11 June 2010
As Congress considers how best to reconcile differences in financial reform and consumer protections, key national advocates recently released updated data on how consumers continue to pay steep rates for small loans. Jointly published by the National Consumer Law Center, Consumer Federation of America and Consumers Union, the 2010 Small Dollar Loan Products Scorecard reveals how much work yet remains at both the federal and state levels to ensure legal protections and enforcements against abusive lending.
"Steep rates for short-term small loans trap borrowers in unaffordable debt," said Jean Ann Fox, director of financial services for Consumer Federation of America. "As consumers struggle to make ends meet in a tight economy, they need protection against rate gouging."
The scorecard analyzed four types of small loans: auto title, payday, six month-installment and one-year installment. According to their metrics, 15 states fail to protect consumers on each product: Arizona, Delaware, Idaho, Illinois, Minnesota, Mississippi, Missouri, Montana, Nevada, New Mexico, South Carolina, South Dakota, Tennessee, Utah and Wisconsin.
The Center for Responsible Lending's (CRL) research has concluded that payday lending is particularly abusive. The short-term and high-costs of payday loans - often 400 percent in annual interest - lead already struggling borrowers deeper into debt. This cycle of repeat borrowing costs American families $3.5 billion per year in fees alone. Moreover, research in California; Arizona and North Carolina have all concluded that minorities are disproportionately impacted by payday loan abuses.
However, 17 states and the District of Columbia have addressed the debt trap of payday lending by capping annual interest rates to about 36 percent or less. In other words, just over one of every three Americans lives free from payday loan debt traps.
In 2010 more states addressed payday and other abusive loan products.
Maryland Governor Martin O'Malley signed legislation that cracked down on payday lenders' attempt to act as "credit repair" agencies. These lenders were charging over 600 percent annual interest, far in excess of Maryland's legal limit of 33 percent.
In Colorado, Governor Bill Ritter recently signed a bill that takes effect August 11 and will reduce the total costs of payday loans in Colorado by two-thirds. The new law also extends the amount of time a borrower has to pay back the loan to at least six months.
Wisconsin Governor Jim Doyle recently used his unique veto authority to effectively ban auto title lending and significantly strengthen an otherwise weak bill.
The Ohio House of Representatives passed legislation that addresses loopholes exploited by payday lenders since voters approved a 28 percent annual interest rate cap in 2008. The bill is now pending before the Ohio State Senate.

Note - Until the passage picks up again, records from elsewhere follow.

DFT results

Task: estimate the HSE03+SOC result for the (10-10) LaScPd2Ga2 surface in P-3m1 (11.5 Å thick) (remark: doubtful: it includes the strain energy of another functional's geometry).
Answer: surface energy σ 1.49 J m-2

Q: What does SG4 give for the (10-10) 2H delafossite silver aluminate surface (12.5 Å thick) (remark: doubtful: it includes the strain energy of another functional's geometry)?
A: The surface energy σ is 0.99 J m-2.

Q: What does PBEsol give for the (101) Lu2Cu2In surface in P4/mbm (9.8 Å thick)?
A: The surface energy σ is 1.49 J m-2.

Q: What does PBEsol give for the (110) surface of VNi5 in C2/m (6.3 Å film)?
A: The surface energy σ is 2.94 J m-2.

Task: estimate the HSE06 result for the (100) surface of MgZnO2 in Pmma (10.6 Å film).
Answer: surface energy σ 0.82 J m-2

Q: What does MACE-MPA-0 (machine-learned potential) give for the (010) Pt6Cu5Al surface in Cmmm (5.9 Å thick)?
A: The surface energy σ is 1.64 J m-2.

Q: What does HSE06 give for the (100) surface of BaPdO3 in C2/m (19.5 Å film)?
A: The surface energy σ is 0.42 J m-2.

Q: What does AM05 give for the (101) manganese aluminum surface in I41/amd (6.6 Å thick) (remark: doubtful: it includes the strain energy of another functional's geometry)?
A: The surface energy σ is 2.68 J m-2.

Q: What does HSE06 give for the (101) Ti2Ag surface in I4/mmm (5.6 Å thick) (remark: doubtful: it includes the strain energy of another functional's geometry)?
A: The surface energy σ is 1.99 J m-2.

Q: What does HSE12s give for the (100) surface of Ta4Ga2N in Pbam (3.6 Å film) (remark: doubtful: it includes the strain energy of another functional's geometry)?
A: The surface energy σ is 2.64 J m-2.

Q: What does LDA give for the (11-20) KRhSe2 surface in P-3m1 (9.6 Å thick) (remark: doubtful: it includes the strain energy of another functional's geometry)?
A: The surface energy σ is 0.83 J m-2.

Task: estimate the optPBE-vdW result for the (100) surface of WCo2Ni in I-4m2 (3.5 Å film) (remark: doubtful: it includes the strain energy of another functional's geometry).
Answer: surface energy σ 3.08 J m-2

Q: What does r2SCAN give for the (100) CoPt3Ni2 surface in C2/m (6.5 Å thick)?
A: The surface energy σ is 1.66 J m-2.

Q: What does WC give for the (110) surface of ZnInSn in F-43m (18.6 Å film) (remark: doubtful: it includes the strain energy of another functional's geometry)?
A: The surface energy σ is 0.54 J m-2.

Task: estimate the r2SCAN+D3(BJ) result for the (11-20) surface of AlB2 in P6/mmm (6.0 Å film) (remark: doubtful: it includes the strain energy of another functional's geometry).
Answer: surface energy σ 2.54 J m-2

Q: What does r2SCAN give for the (001) Mg4PdBi surface in C2/c (5.3 Å thick)?
A: The surface energy σ is 0.75 J m-2.

Q: What does r2SCAN+SOC give for the (10-10) surface of La3RhAg2In3 in P-62m (13.0 Å film) (remark: doubtful: it includes the strain energy of another functional's geometry)?
A: The surface energy σ is 0.86 J m-2.

Task: estimate the MACE-MPA-0 (machine-learned potential) result for the (010) Y6As5Bi surface in C2/m (12.4 Å thick).
Answer: surface energy σ 1.39 J m-2

Q: What does r2SCAN give for the (111) Ti6Sn2O surface in Fm-3m (4.8 Å thick)?
A: The surface energy σ is 1.69 J m-2.

Q: What does PET-OMAD-S (machine-learned potential) give for the (100) scandium(III) telluride surface in Fddd (8.1 Å thick)?
A: The surface energy σ is 0.71 J m-2.

Q: What does PET-OMAD-S (machine-learned potential) give for the (11-20) BeCdSSe surface in P3m1 (13.3 Å thick)?
A: The surface energy σ is 0.00 J m-2.

Task: estimate the HSE12 result for the (010) surface of KCl2 in C2/m (4.3 Å film) (remark: doubtful: it includes the strain energy of another functional's geometry).
Answer: surface energy σ 0.22 J m-2

Q: What does HSE06 give for the (11-20) TiCoSi4 surface in R-3m (7.2 Å thick) (remark: doubtful: it includes the strain energy of another functional's geometry)?
A: The surface energy σ is 1.94 J m-2.

Q: What does HSEsol give for the (100) Ir5Pt surface in Cmmm (5.8 Å thick) (remark: doubtful: it includes the strain energy of another functional's geometry)?
A: The surface energy σ is 3.40 J m-2.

The New Hampshire General Court also recently passed legislation that extends their existing payday and auto-title rate cap to all small loans.
Tying all these states efforts to pending federal legislation to address abusive lending, Gail Hillebrand, manager of Consumers Union's DefendYourDollar.org campaign, said in a recent news release, "Congress should make sure that financial reform includes a strong independent watchdog in Washington to protect consumers from unfair lending practices no matter what state they live in. And states should have the power to enforce the law and enact even stronger safeguards."
The Center for Responsible Lending agrees that when it comes to consumer protection, there is an important role for both federal and state officials. The federal government should set meaningful minimum standards and allow states to adopt more stringent protections.